I would rather see a Preset Latency Monitor than a CPU Monitor in the top right hand corner.
It would help us all in making choices and slimming down the grid if necessary.
Also, that CPU percentage is calculated for all rows. Kinda confusing when it (hypothetically) says 50% and you can’t add anything to Rows 1 & 2.
Or even better : an advanced menu where one would choose the buffer size (the latency).
If audio cracks, slim it down or up the buffer.
Basically like in any recording studio.
I’m guessing a DAW absolutely must have a latency monitor as it runs on a general purpose computer so the DAW maybe sharing resources with other applications (and the operating system itself will not provide real time guarantees).
While a modelling device should provide real-time guarantees without the need for the user to consider it (in an ideal world of course )
I get what you just said but that ideal world sadly doesn’t exist (on no modeler whatever the brand)
Plus, as of now, latency is variable on the QC and other modelers (so that a 1 block preset runs quicker than 10 blocks)
So why not be the first with the QC to bridge that gap between the Audio Recording World (where usually you want to know exactly what the latency is) and the Instrument World (where ideally you prioritise latency and efficiency vs looks, pedalboard or led colour)
Oh yeah, I’m not saying it’s a good reason for not having a latency a monitor in a platform as complex as the QC, just commenting on potential reasons for the apparent gap you pointed out.
I’d like to see this feature too (hence the vote )
edit and the numbers you are reporting are absolute gold by they way. Your effort is much appreciated!
Just to make sure : I wasn’t harsh at all (or trying to be)…
While a modelling device should provide real-time guarantees without the need for the user to consider it (in an ideal world of course )
I guess the tech isn’t there yet for a modeler that would eat up 4 rows of Blocks and FXLoops in under 6ms.
We’re (us humans) still running after Moore’s law with greater and greater difficulty.
Maybe one of these days we’ll witness a breakthrough.
But wait… What am I going to moan about ? And what am I going to geek out on ?
Please don’t get too hung up on measuring latencies!
I know many professional guitar players who use a digital wireless system, a digital effects and/or amp modeller, goes into a digital mixing desk, and uses digital IEM.
Each component in that chain is adding latency, but it’s not perceived as a problem by the guitar player.
So many of us will not have a problem with the latencies in the QC and those who are sensitive to even the lowest latencies will know if the latency is to high when they build a patch, without having to measure it.
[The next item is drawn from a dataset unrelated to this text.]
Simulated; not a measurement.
{"formula": "CsPbPuS3", "space_group": "P2_1/m", "property": "magnetic ordering temperature, exchange couplings and magnons", "method": {"name": "r²SCAN+rVV10 fit to collinear orders' energies, with a classical Monte Carlo", "program": "The DFT code and UppASD 6.0.2", "known_error": "Our tests had too few crystals with such spins to give its error."}, "notes": ["These values belong to the calculated collinear order, which may well not be the real one, and another order would have others.", "The couplings are from the energies of collinear orders, with the relaxed crystal held. 12 runs were made, in cells of up to 24 atoms. The k-meshes have 24 to 48 points.", "The Curie–Weiss temperature is much rougher than an ordering temperature, and can have the wrong sign where couplings compete.", "With the same couplings, quantum spins S would have mean-field and Curie–Weiss temperatures (S + 1)/S times as large as these classical ones.", "The remaining notes are on the crystal's structure and ground state.", "A partly filled 5f shell has several states in r²SCAN, and a calculation can end in one that is up to 0.1 eV per atom above the lowest, with another gap and another ranking of the magnetic orders.", "r²SCAN puts the filled 5f levels of plutonium too high and the empty ones too low, so the real gap may be much wider than r²SCAN's.", "The ground state's two gaps alone don't show whether spin–orbit coupling has inverted the bands.", "With spin–orbit coupling a gap in r²SCAN+rVV10 is usually too narrow, unless the bands are inverted, so it needn't be nearer the real one than the gap without.", "r²SCAN+rVV10 can choose the wrong magnetic order, or give one to a crystal that really has none."], "caution": "Some of these results are doubtful; see the notes after them.", "values": {"curie_temperature_K": null}, "structure": {"cell": {"a": 8.194, "b": 4.119, "c": 12.009, "beta": 114.69}, "sites": [["Cs", "2e", 0.0952, 0.25, 0.1695], ["Pb", "2e", 0.2476, 0.25, 0.5262], ["Pu", "2e", 0.5979, 0.25, 0.1632], ["S", "2e", 0.1507, 0.25, 0.7177], ["S", "2e", 0.6513, 0.25, 0.9464], ["S", "2e", 0.5258, 0.25, 0.3708]], "relaxed_in": "r²SCAN+rVV10", "starting_structure": "a calculated one from the Alexandria database"}, "ground_state": {"method": "r²SCAN+rVV10", "program": "dft", "energy_above_hull_meV_per_atom": 54, "magnetic_order": "ferromagnetic", "kind_of_order_is_decided_in_this_method": false}, "notes_on_the_results": {"notes": ["Because of the f moments of Pu, none of the figures below is given as a value.", "They are fitted to E = −Σ J e·e over pairs of unit vectors, so a positive J favours parallel spins. There are 4 couplings, out to 8.3 Å, which take in those of longer bonds. Of the couplings, 2 are too small to tell from none, and taken as none. The fit has no separate term for 2 bonds within that reach, the shortest at 7.13 Å, so their couplings are either missing or taken in by others. The model lacks a coupling between spins two steps apart along a row of neighbours, at 8.2 Å, which no order in a merely doubled cell can show. The fit misses the energies by 0.12 meV per spin, where those energies span 8.6 meV per spin. So large a misfit could hide weak couplings that matter, so the results are rough. The spins are Pu 5.0 μB, by the orders' net moments. Spin–orbit coupling is left out, and the functional describes the f moments of Pu badly, so what follows may be far from the truth.", "The chief couplings in meV, each with the first atom's number of such neighbours: Pu–Pu +4.20 (2 at 4.12 Å), −1.08 (2 at 4.12 Å).", "All of one atom's couplings add up to: Pu +6.24 meV.", "This order isn't quite stable in the model, but cooling it in UppASD finds nothing that is lower by a thousandth of its energy.", "In a classical Monte Carlo (UppASD) it is disordered even at a twenty-fifth of the 24 K of mean field, so no ordering temperature or magnons are given. Its couplings of over a twentieth of the strongest join the spins only into chains. The Curie–Weiss temperature is +24 K for these classical spins.", "The remaining notes are on the crystal's structure and ground state.", "The crystal's relaxation moved far from the starting structure.", "The ground state's moments on plutonium are the spins alone, without the orbital moments that spin–orbit coupling brings. The real moments on plutonium, and their order, may be quite different, or they may vanish.", "The magnetic order is undecided, since the lowest states are too close to rank with confidence."]}, "run_times": {"this_property": ["r²SCAN+rVV10 single point, 12 runs (spin-polarised): from 32 s (12 atoms, 48 k-points) to 5.0 min (24 atoms, 30 k-points) on 16 vCPUs, summing to 20 min.", "UppASD, classical Heisenberg Monte Carlo temperature scan with the model's ground state and spin waves (2 spins and 4 couplings per cell, supercells of some thousands of spins): 10 s on 16 vCPUs (AMD EPYC).", "Together these used 5.5 vCPU-hours."]}}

We will. Take a look at some of the recent advances with quantum computing. Theoretically capable of operating in 11-dimensional space. “Eleven dimensions” hah! I would have laughed at this in the past as being strictly the province of comic books and straight-to-video sci-fi ‘B’ movies. Nope, it is actually a thing.
Who knows how long, if ever, before we start seeing quantum computing in modelers though? Tricky I would imagine getting this tech down to a consumer price point and moving from theoretical to technical know-how so developers can take advantage of it.
Quantum computing could represent a paradigm shift though shattering Moore’s incremental gains into at least eleven pieces.
I find the CPU Monitor to be pretty useless since a single number doesn’t capture many important important details (how busy each individual core is, memory usage, etc.), so it’s a rather poor predictor of where you might run into limitations.
I would find it very helpful to be able to monitor and optimize latency of my presets without employing a complicated external measurement setup.